Sunday night was always a big night for TV in our house. By the mid-1950s, we were avid fans of Ed Sullivan's variety hour and Jack Benny on CBS, and the Dinah Shore and Steve Allen hours on NBC.
But what I remember most was a little panel show called "What's My Line" that played at 7:30 p.m. our time, live from New York. It featured people I didn't know -- an actress named Arlene Francis, a journalist named Dorothy Kilgallen, a publisher named Bennett Cerf and a news broadcaster named John Daly. The point of each show was to have the panel guess the occupation of the contestants and identity of a mystery celebrity.

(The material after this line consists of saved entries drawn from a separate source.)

First-principles data

Calculations on neutral Cu at an interstitial site (Cuᵢ) in VY₆O₁₂ (No. 148) (38-atom host supercell, chemical potentials taken from the elemental phases) with r²SCAN yield a defect formation energy of -1.4 eV.
Calculations on a neutral Rb antisite on the Ag site (Rb(Ag)) in AgKRbP (No. 11) (32-atom host supercell, chemical potentials taken from the elemental phases) with MACE-MPA-0+D3(BJ) (machine-learned potential) yield a defect formation energy of 1.7 eV.
With LDA, we obtain for a neutral As antisite on the Al site (As(Al)) (next to 4 As) in Al₂In₅As₆Sb (No. 8) (28-atom host supercell, chemical potentials taken from the elemental phases) (remark: doubtful: it includes the strain energy of another functional's geometry) a defect formation energy of 2.1 eV.
With LDA, we obtain for a neutral Pt antisite on the Br site (Pt(Br)) in PtCs₂Cl₂Br₂ (No. 25) (28-atom host supercell, chemical potentials taken from the elemental phases) (remark: doubtful: it includes the strain energy of another functional's geometry) a defect formation energy of 5.8 eV.
With PBEsol, we obtain for the neutral Ba vacancy (V(Ba)) (site 1 of 2) in Fe₂YBa₃O₉ (No. 164) (30-atom host supercell, chemical potentials taken from the elemental phases) a defect formation energy of 8.0 eV.
Calculations on the neutral Au vacancy (V(Au)) (4-fold site) in AlAu₄P₁₀ (No. 160) (30-atom host supercell, chemical potentials taken from the elemental phases) with rMS-RPBEl (remark: doubtful: it includes the strain energy of another functional's geometry) yield a defect formation energy of 1.2 eV.
With r2SCAN+SOC, we obtain for neutral antisite K on the Rb sublattice in PdKRb2F6 (I4/m) (30 atoms per supercell, pure elements as reference) a defect formation energy of 0.1 eV.
With PBEsol, we obtain for a neutral Co antisite on the Ga site (Co(Ga)) in GaCo₃Sc₄ (No. 123) (32-atom host supercell, chemical potentials taken from the elemental phases) a defect formation energy of 1.0 eV.
With PBEsol, we obtain for a neutral native S interstitial (Sᵢ) in HgCd₆S₄Se₃ (No. 160) (42-atom host supercell, chemical potentials taken from the elemental phases) a defect formation energy of 1.2 eV.
With PBEsol, we obtain for the neutral Sr vacancy (V(Sr)) (9-fold site) in Ruddlesden-Popper Mn₂Sr₃O₇ (48-atom host supercell, chemical potentials taken from the elemental phases) (remark: not the ground state) a defect formation energy of 7.3 eV.
With r²SCAN, we obtain for a neutral Zn vacancy (site 1 of 2) in Mg3Cd2Zn2O7 (Cm) (42-atom cell, from the pure elements) a defect formation energy of 6.5 eV.
With TPSS, we obtain for the neutral Pb vacancy (V(Pb)) in NbPbO₃ (No. 221) (40-atom host supercell, chemical potentials taken from the elemental phases) (remark: doubtful: it includes the strain energy of another functional's geometry) a defect formation energy of -1.7 eV.
With MACE-MPA-0 (machine-learned potential), we obtain for the neutral N vacancy (V(N)) (next to 1 Ti and 5 Zr) in ordered Zr₀.₇₅Ti₀.₂₅N (No. 139) (32-atom host supercell, chemical potentials taken from the elemental phases) a defect formation energy of 3.0 eV.
With PBEsol, we obtain for a neutral native Ga interstitial (Gaᵢ) in Al₃GaIn₂Sb₆ (No. 156) (36-atom host supercell, chemical potentials taken from the elemental phases) (remark: doubtful) a defect formation energy of 1.4 eV.
With N12, we obtain for the neutral Si vacancy (V(Si)) (site 3 of 9) in ordered Sn₀.₀₆₂₅Ge₀.₁₂₅Si₀.₈₁₂₅ (No. 8) (32-atom host supercell, chemical potentials taken from the elemental phases) (remark: doubtful: it includes the strain energy of another functional's geometry) a defect formation energy of 3.6 eV.
Calculations on the neutral Zn vacancy (V(Zn)) (site 1 of 4) in Zn₈ScMg₃ (No. 156) (36-atom host supercell, chemical potentials taken from the elemental phases) with r²SCAN yield a defect formation energy of 0.9 eV.
Calculations on the neutral Al vacancy (V(Al)) in AlMoNbC (No. 186) (32-atom host supercell, chemical potentials taken from the elemental phases) with PET-MAD-S 1.6 (machine-learned potential) yield a defect formation energy of 3.0 eV.
Calculations on the neutral O vacancy (V(O)) (next to 1 Pb and 2 Ti) in PbTiO₄ (No. 109) (24-atom host supercell, chemical potentials taken from the elemental phases) with HSE06 (remark: doubtful: it includes the strain energy of another functional's geometry) yield a defect formation energy of 1.2 eV.
Calculations on the neutral O vacancy (V(O)) (site 1 of 2) in FeSb₂O₆ (No. 136) (36-atom host supercell, chemical potentials taken from the elemental phases) with optPBE-vdW (remark: doubtful: it includes the strain energy of another functional's geometry) yield a defect formation energy of 2.9 eV.
Calculations on neutral C at an interstitial site (Cᵢ) in Ga₂In₆Sr (No. 123) (36-atom host supercell, chemical potentials taken from the elemental phases) with r2SCAN+D3(BJ) (remark: doubtful: it includes the strain energy of another functional's geometry) yield a defect formation energy of 2.5 eV.
Calculations on the neutral Rb vacancy (V(Rb)) in rubidium trichlorostannate (No. 148) (30-atom host supercell, chemical potentials taken from the elemental phases) with r²SCAN yield a defect formation energy of 4.4 eV.
Calculations on neutral O at an interstitial site (Oᵢ) in SnGe₄SiN₈ (No. 216) (28-atom host supercell, chemical potentials taken from the elemental phases) with LDA (remark: doubtful: it includes the strain energy of another functional's geometry) yield a defect formation energy of -0.1 eV.
With r²SCAN, we obtain for the neutral Yb vacancy (V(Yb)) in CsCl-type PdYb (supercell of 32 atoms, under palladium-rich conditions) (remark: doubtful) a defect formation energy of 1.1 eV.
Calculations on the neutral H vacancy (V(H)) in barium hydride nitride (No. 160) (28-atom host supercell, chemical potentials taken from the elemental phases) with mBEEF (remark: doubtful: it includes the strain energy of another functional's geometry) yield a defect formation energy of 1.0 eV.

Crystal & Symmetry & Case & Functional & Remark & Result & lab value \\
\hline
AuMn$_{2}$Ge & P4/mmm, no. 123 & - & HSE06 & - & bulk modulus 81 GPa & - \\
PbTe$_{3}$ & P4/mmm, no. 123 & - & PET-OMAD-S (machine-learned potential) & - & shear modulus (Hill average) 12.08 GPa; Young's modulus (Hill average) 33.40 GPa; elastic constant C11 67.00 GPa; elastic constant C12 59.05 GPa; elastic constant C13 16.16 GPa; elastic constant C33 107.7 GPa & - \\
Ba2N2H & C2/c & - & SevenNet-0 (machine-learned potential) & - & shear modulus (Hill average) 12.42 GPa; Young's modulus (Hill average) 33.35 GPa; Poisson's ratio (Hill average) 0.343; longitudinal speed of sound in a polycrystal 3.358 km/s; transverse speed of sound in a polycrystal 1.642 km/s; elastic Debye temperature 196.3 K & - \\
SnPb$_{5}$S$_{6}$ & C2/m, no. 12 & - & HSE06 & - & calculated band gap 0.60 eV & - \\
BiCa$_{4}$Te$_{2}$Br & I4/mmm, no. 139 & P = 0.5 GPa & HSE06 & - & lattice constant a 6.318 Å; lattice constant c 12.81 Å; density 4.574 g/cm³; mean distance to the nearest neighbour 3.135 Å; shortest distance from Br to its first shell of neighbours 3.159 Å; longest distance from Br to its first shell of neighbours 3.314 Å & - \\
fluorite-type CrO2 & Fm-3m & - & r2SCAN & - & volume 8.5 Å³ per atom & CrO2 (P42/mnm): volume 9.50 Å³/atom (diffraction) \\
C3H12GaN & R3m & - & HSE06+D3 & - & lattice constant a 9.087 Å; lattice constant c 6.628 Å; density 1.386 g/cm³; mean distance to the nearest neighbour 1.225 Å & a = 9.297, c = 6.665 Å (150 K, diffraction) \\
α-KrF$_{2}$ & I4/mmm, no. 139 & P = 4 GPa & HSE06+D3 & without LO-TO splitting & highest zone-center phonon frequency 536 cm⁻¹ & - \\
MgAgVO4 & I-4 & - & PET-OMat-S (machine-learned potential) & without LO-TO splitting & highest zone-center phonon frequency 816 cm⁻¹ & - \\
TiNbVBi & I4/mmm & - & HSEsol+SOC & - & calculated band gap 0.00 eV & - \\
SrSnP2O8 & C2/m & - & r2SCAN & - & mean electronic relative permittivity 2.771; long-wavelength refractive index (mean over directions) 1.665 & - \\
Hf3ZrCN3 & Pmm2 & - & PBEsol & - & bulk modulus 271 GPa & - \\
Bi$_{2}$N & R$\bar{3}$m, no. 166 & - & r²SCAN+D3(BJ) & - & volume 21.4 Å³ per atom & - \\
A15 PtNb$_{3}$ & - & - & LDA & - & density of states within about 0.2 eV of the Fermi level 1.234 states/eV per atom & - \\
TlLaNa$_{2}$I$_{6}$ & R3, no. 146 & P = 3 GPa & HSE06 & - & calculated band gap 3.56 eV & - \\
ZnAgHfMg & F$\bar{4}$3m, no. 216 & - & revTPSS & - & volume 17.4 Å³ per atom & - \\
GeSe$_{2}$ & P6$_{3}$mc, no. 186 & - & r²SCAN+rVV10 & - & density 5.577 g/cm³; mean distance to the nearest neighbour 2.557 Å; lattice constant a 3.597 Å; lattice constant c 12.25 Å; mean distance from the Ge site to its 6 nearest neighbours 2.558 Å & GeSe2 (amorphous): density 4.16 g/cm³ (293 K) \\
NaZnAs & P-6m2 & - & PBEsol+D3(BJ) & - & volume 21.1 Å³ per atom & - \\
NbTaGe & Fmmm, no. 69 & uniaxially strained by -2% along [001] & r2SCAN & - & longest distance from Ta to its first shell of neighbours 3.311 Å; mean transverse strain 0.608 % & - \\
wurtzite ZnSe & - & - & PET-OMAD-S (machine-learned potential) & - & energy relative to the zinc blende structure 3.28 meV/atom & - \\
Al$_{3}$NiCuIrZr$_{3}$ & P$\bar{6}$, no. 174 & - & PET-OMat-S (machine-learned potential) & - & formation energy -0.68 eV per atom & - \\
wurtzite BeO & P63mc & - & LDA & - & static dielectric constant 6.8 & static permittivity 6.7 (at 10 GHz) \\
CdZr$_{4}$ & I4/mmm, no. 139 & - & HSE06 & - & lowest optical phonon at the zone centre (negative if imaginary) 83.65 cm⁻¹ & - \\
r-BN & R3m, no. 160 & ε$_{biax}$ = +1% in the (0001) plane & r²SCAN+rVV10 & - & lattice constant a 2.527 Å; lattice constant c 9.686 Å; density 2.308 g/cm³; mean distance to the nearest neighbour 1.459 Å; shortest distance from B to its first shell of neighbours 1.459 Å; longest distance from B to its first shell of neighbours 1.459 Å & unstrained BN (rhombohedral, R3m): a = 2.504 Å, density 2.25 g/cm³ \\
CuAgSb & P4/nmm, no. 129 & - & optB88-vdW & - & calculated band gap 0.00 eV & - \\
Al4CS4 & Cmc21 & - & LDA & - & mean electron effective mass 0.33 electron masses & - \\
K$_{2}$SeS & P6$_{3}$mc, no. 186 & ε$_{biax}$ = +4.5% in the (0001) plane & PBEsol & doubtful & mean electronic relative permittivity 3.847; long-wavelength refractive index (mean over directions) 1.962 & - \\
ReBaF$_{6}$ & R$\bar{3}$, no. 148 & - & r²SCAN+rVV10 & - & largest spin moment on one atom 2.578 μB & - \\
Ta2VN3 & P-62c & - & LDA & - & volume 10.4 Å³ per atom & - \\
RhMoTa$_{6}$ & Cmmm, no. 65 & - & SevenNet-l3i5 (machine-learned potential) & - & lowest optical phonon at the zone centre (negative if imaginary) 62.22 cm⁻¹ & - \\
Ti7TaC4 & R3m & - & PBEsol & doubtful & resistivity from phonons at 300 K (in the basal plane) 58.98 μΩ cm; resistivity from phonons at 300 K (along c) 67.41 μΩ cm; electron-phonon coupling constant λ 0.483; electrons' mean free path at 300 K 6.665 nm & - \\
Ni$_{4}$ZrMg & F$\bar{4}$3m, no. 216 & - & r2SCAN & - & density 7.391 g/cm³; mean distance to the nearest neighbour 2.533 Å; lattice constant a 6.803 Å; mean distance from the Ni site to its 6 nearest neighbours 2.405 Å & - \\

They all talked in what my dad called a high-falutin' way. Very articulate. Very witty, in a New York way. No slang. I was too young to know why I liked the way they talked so much. But now I realize, after a lifetime of working with words, that I admired them because they spoke the English language so well. They came from a generation that prized elegant repartee and wit. Network radio, in its heyday during the 1930s and 1940s, was known for this style of speaking, and What's My Line carried that tradition into television. It's ironic, isn't it, that a lesser-educated generation, with many fewer college-educated people than we have now, was attracted to high-falutin' speaking and made shows like What's My Line very popular. The show ran in primetime on CBS from February 1950 to September 1967.
Imagine my surprise and joy when I discovered several months ago that the Game Show Network on cable television is showing kinescopes of What's My Line at 2:30 a.m. every day. I have been recording every episode, and there they are: Arlene, Dorothy, Bennett and John, as if they never went away. Speaking so well, making witty remarks and bad puns.
The kinescopes are an amazing time capsule of the 1950s and early 1960s. I had forgotten that the show attracted "mystery guests" of every stripe. I've watched the panel try to guess the identity of celebrities such as opera star Helen Traubel, boxer Ingemar Johansson, architect Frank Lloyd Wright, historian and poet Carl Sandburg, and teen-idol Fabian. Meantime, they also giggled and punned their way through guessing the occupations of the guy who made horse feedbags, the champion woman wrestler, the toilet tester and the thimble maker.
What's My Line probably couldn't succeed today. The prize was small ($50 if the panel was fooled), the pace was rather slow and the decibel level was very low. But I think what would really make it fail is our modern lack of appetite for well-spoken use of language on television. Our 21st Century ears just don't get it. Too high-falutin'; just ain't worth our time.